FederatedML
Introduction
Federatedml includes implementation of many common machine learning algorithms as well as necessary utility tools. All modules are developed in a decoupling modular approach to enhance scalability. Specifically, we provide:
1. FML Algorithms: Federated machine learning algorithms serving for DataIO, Data-preprocessing, feature engineering and modeling. More details are listed below.
2. Utilities: Tools that enable federated learning such as encryption tools, statistic modules, parameter definitions, and transfer variable autogenerator etc.
3. Framework: Kits and base models for developing new algorithm modules. Framework provides reusable functions to standardize modules and make them compact.
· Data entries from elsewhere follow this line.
ML estimates for materials that may not exist (not first-principles results).

melt-quenched amorphous 54.7HfO₂·18.6La₂O₃·21.1SrO·5.6Nb₂O₅ | ML-r²SCAN+rVV10 (remark: a learned potential made the glass) | density 7.06 g/cm³
Ba2Be2TiO6 (R-3m) | ML-DFT (r2SCAN) | hole mass 1.64 m_e
AuAs5Te8 (C2) | ML-hybrid DFT (HSE06) | predicted band gap 0.11 eV
hexagonal Ba₄DyPaSb₂O₁₃ (P6₃/m) | ML-DFT (r2SCAN) | formation energy -2.99 eV/atom
Rb2MoO3(SO3) (Pnma) | ML-DFT (r2SCAN) (remark: without LO-TO splitting) | highest zone-center phonon 1148 cm-1
orthorhombic YNaS₂ (Pnma), magnesium substituting for sodium (Mg_Na), growth conditions most conducive to defect formation | ML-r²SCAN with HSE06 band edges (remark: further charges may be stable) | formation energy with Fermi level in mid gap -0.64 eV
tetragonal Ca₂Co₃PdSi₄ (P4̄m2) | ML-DFT (r2SCAN) | plasma frequency 3.36 eV
WSi₂(110) contact to α-In₂Se₃ monolayer (tetrahedral In down) | ML-r²SCAN+rVV10 with HSE06 band edges (remark: this method failed a lab check) | electron barrier 0.15 eV
rhombohedral Rh₃Sn₂Ga (R3m) | ML-DFT (r2SCAN) | plasma energy in r2SCAN 5.20 eV
melt-quenched amorphous B₇₄N₂₆ (density 2.633 g/cm³) | ML-r²SCAN+rVV10 (remark: a learned potential made the glass) | formation energy -0.33 eV/atom
monoclinic Ca₄V₂O₉ (P2₁/c), vacancy on the vanadium sublattice (v_V) | ML-hybrid DFT (HSE06) (remark: further charges may be stable) | transition level above valence band (0/-1) 2.40 eV
BiTaO₄(010) on a SnWO₄(010) substrate | ML-r²SCAN+rVV10 with HSE06 band edges | valence offset (film less substrate) -1.41 eV
melt-quenched amorphous 51.9TeO₂·40TiO₂·5.9Bi₂O₃·2.2Nb₂O₅ | ML-DFT (r2SCAN) (remark: a learned potential made the glass) | static dielectric constant 25.2
Hg in Rh at 600 K | ML-DFT (r2SCAN) | free energy of segregation to grain boundaries -0.71 eV
rhombohedral La₃Au₃BiSb₃ (R3c), temperature: 300 | ML-DFT (r2SCAN) | mean lattice thermal conductivity with one isotope of each element at 300 K by the Boltzmann equation in r2SCAN 1.30 W/(m K)
tetragonal SrPt₃As (201) (P4/nmm) | an ML model of the study of adsorption in HSE06 (starting from r²SCAN's structures) | adsorption energy of H by HSE06 -0.71 eV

4.Secure Protocol: Provides multiple security protocols for more secure multi-party interaction calculations.
Algorithm List
DataIO
This component is typically the first component of a modeling task. It will transform user-uploaded date into Instance object which can be used for the following components.
- Corresponding module name: DataIO
- Data Input: DTable, values are raw data.
- Data Output: Transformed DTable, values are data instance define in federatedml/feature/instance.py
Intersect
Compute intersect data set of two parties without leakage of difference set information. Mainly used in hetero scenario task.
- Corresponding module name: Intersection
- Data Input: DTable
- Data Output: DTable which keys are occurred in both parties.
Federated Sampling
Federated Sampling data so that its distribution become balance in each party.This module support both federated and standalone version
- Corresponding module name: FederatedSample
- Data Input: DTable
- Data Output: the sampled data, supports both random and stratified sampling.
Feature Scale
Module for feature scaling and standardization.
- Corresponding module name: FeatureScale
- Data Input: DTable, whose values are instances.
- Data Output: Transformed DTable.
- Model Output: Transform factors like min/max, mean/std.
Hetero Feature Binning
With binning input data, calculates each column’s iv and woe and transform data according to the binned information.
- Corresponding module name: HeteroFeatureBinning
- Data Input: DTable with y in guest and without y in host.
- Data Output: Transformed DTable.
- Model Output: iv/woe, split points, event counts, non-event counts etc. of each column.
OneHot Encoder
Transfer a column into one-hot format.
- Corresponding module name: OneHotEncoder
- Data Input: Input DTable.
- Data Output: Transformed DTable with new headers.
- Model Output: Original header and feature values to new header map.
Hetero Feature Selection
Provide 5 types of filters. Each filters can select columns according to user config.
- Corresponding module name: HeteroFeatureSelection
- Data Input: Input DTable.
- Data Output: Transformed DTable with new headers and filtered data instance. Model Output: Whether left or not for each column.
- Model Input: If iv filters used, hetero_binning model is needed.
Hetero LR
Build hetero logistic regression module through multiple parties.
- Corresponding module name: HeteroLR
- Data Input: Input DTable.
- Model Output: Logistic Regression model.
Hetero LinR
Build hetero linear regression module through multiple parties.
- Corresponding module name: HeteroLinR
- Data Input: Input DTable.
- Model Output: Linear Regression model.
Hetero Poisson
Build hetero poisson regression module through multiple parties.
- Corresponding module name: HeteroPoisson
- Data Input: Input DTable.
- Model Output: Poisson Regression model.
Homo LR
Build homo logistic regression module through multiple parties.
- Corresponding module name: HomoLR
- Data Input: Input DTable.
- Model Output: Logistic Regression model.
Homo NN
Build homo neural network module through multiple parties.
- Corresponding module name: HomoNN
- Data Input: Input DTable.
- Model Output: Neural Network model.
Hetero Secure Boosting
Build hetero secure boosting model through multiple parties.
- Corresponding module name: HeteroSecureBoost
- Data Input: DTable, values are instances.
- Model Output: SecureBoost Model, consists of model-meta and model-param
Evaluation
Output the model evaluation metrics for user.
- Corresponding module name: Evaluation
More available algorithms are coming soon.